For better or for worse, my job is only 12 hours of work each week. This definitely has its merits – I have lots of time to sleep in, workout, cook, and explore the place I am living.

As seen on an afternoon bike ride
As seen on an afternoon bike ride (forgive the glare!)

I’m not sure exactly how to put into words just how measly 12 hours a week is. At home, it might feel a little bit more substantial, because you have friends, and activities, and projects that you are working on. In a city where you have just arrived, don’t have language mastery, know very few people, and don’t know what is around to do in the first place, 12 hours is NOT a big enough time commitment. I am not made to sit around and watch Netflix all day, I just get sick of it.

Bike = best way to explore AND stay busy! Most worthwhile purchase ever
Bike = best way to explore AND stay busy! Most worthwhile purchase ever

When I first arrived, the time commitment didn’t feel so small because there is so much to do when you first get somewhere. Getting settled takes up a lot of your time. Between the bank, my cell phone, internet, IKEA, figuring out the bus system and the grocery store I was reasonably busy for the first two/two-and-a-half weeks. That time has ended. I have been killing a lot of time with activity, a workout in the morning, biking for around an hour during the day, and a yoga sesh at night. Unfortunately, my back started having spasms again and so I need to find some other way to use up my time.

Commence operation Bust Boredom!

Really, my number one priority with my free time is finishing my grad school applications. Honestly, I can only work on these for so long at a given time before I feel like I don’t even want to be a chemist anymore. So, I have been spending some time on them each day, and am slowly finishing them. This still leaves a lot of time. Thanks to the internet, I am in touch with other assistants in the region and have gone to a few things with some of them who live in the city (yayayaya speaking English and having a social life). Very very useful because all of the assistants also have not much to do and not many people to do them with, and are a similar age.

Lille 3000 is a cultural event happening throughout the Fall in Lille. I went to a parade/techno concert with some assistants outside the Opera House.
Lille 3000 is a cultural event happening throughout the Fall in Lille. I went to a parade/techno concert with some assistants outside the Opera House.
I went to the Lille Zoo (which is free!) with some British assistants
I went to the Lille Zoo (which is free!) with some British assistants
For a free zoo, I was impressed!
For a free zoo, I was impressed!

I also have enjoyed taking my bike out and seeing what I can find. Best done on a day with no rain and no plans, so when it takes 3 hours longer than you thought to find your way back, it doesn’t matter 😉 In Haubourdin, I found the cemetery. Off to the side, there is a German Military Cemetery from the German occupation in WWI.
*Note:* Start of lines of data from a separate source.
Calculated properties

formula  symmetry  functional  volume [Å³ per atom]  expt.
monoclinic LaPtO3  P21/m, monoclinic  DFT-r2SCAN  14.5  -
orthorhombic Sc4NiGe3  Pmm2, orthorhombic  DFT-r2SCAN  18.6  -
Ta2Cr  I4/mmm  DFT-r2SCAN  15.9  -
rhombohedral MgTe6O13  R-3, rhombohedral  DFT-r2SCAN  14.4  volume = 14.15 Å³/atom (295 K, diffraction)
Li(NH3)2NH2  C2221  r2SCAN+rVV10  7.3  -
monoclinic Li2ScNpSe4  P2/m, monoclinic  DFT-r2SCAN  22.7  -
monoclinic K2U2TiSe6  C2/m, monoclinic  r2SCAN+rVV10  29.9  -
La3Ir2In3  C2/m  DFT-r2SCAN  26.4  -
orthorhombic Ba2CuGeSi2  Fmmm, orthorhombic  DFT-r2SCAN  25.7  -
C10H9Cl2N3Zn  P-1  r2SCAN+rVV10  10.9  -
cubic sodium thioarsenite  P213, cubic  DFT-r2SCAN  22.2  volume = 22.45 Å³/atom (diffraction)
monoclinic Ba2Pd6InSn  C2/m, monoclinic  DFT-r2SCAN  24.0  -
Zr4W2C3P3  C2/c  DFT-r2SCAN  14.5  -
monoclinic Sr6Cu2N  P21/c, monoclinic  DFT-r2SCAN  33.7  -
triclinic Ge2As2O7  P-1, triclinic  DFT-r2SCAN  16.1  -
tetragonal CuGaSnS4  I-4, tetragonal  DFT-r2SCAN  22.0  -
monoclinic Cs2Ni2PaS4  C2/m, monoclinic  DFT-r2SCAN  23.9  -
Bi2Te2BrCl  P3m1  r2SCAN+rVV10  34.1  -
Ca5Mg4In  P4/mmm  DFT-r2SCAN  30.6  -
orthorhombic Y6Cu2In  Immm, orthorhombic  DFT-r2SCAN  26.7  -
rhombohedral KTl2SbBr6  R3, rhombohedral  r2SCAN+rVV10  36.2  -
cubic FeIr  Pm-3m, cubic  DFT-r2SCAN  13.4  -
orthorhombic Tb3Zn11  Immm, orthorhombic  DFT-r2SCAN  17.4  -
monoclinic KTl2BS3  P21/m, monoclinic  r2SCAN+rVV10  24.7  -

“In this military cemetery lie 1000 German soldiers”
Individual graves
Individual graves
“September 8, 1984. For the Fortieth Anniversary of the liberation of Haubourdin, this Resistance Square is inaugurated in homage to all those who secretly fought for freedom.”

I have also explored various parts of Lille, researched restaurants, museums, attractions, etc. that I want to go to in Lille, and I have been going to lacrosse practices. Yes, there are lacrosse teams in France (who knew?!). There is only a men’s team in Lille, but they have a couple of women who practice with them so I have been going to that and enjoying having something to do. Fortunately the star drill doesn’t need translation.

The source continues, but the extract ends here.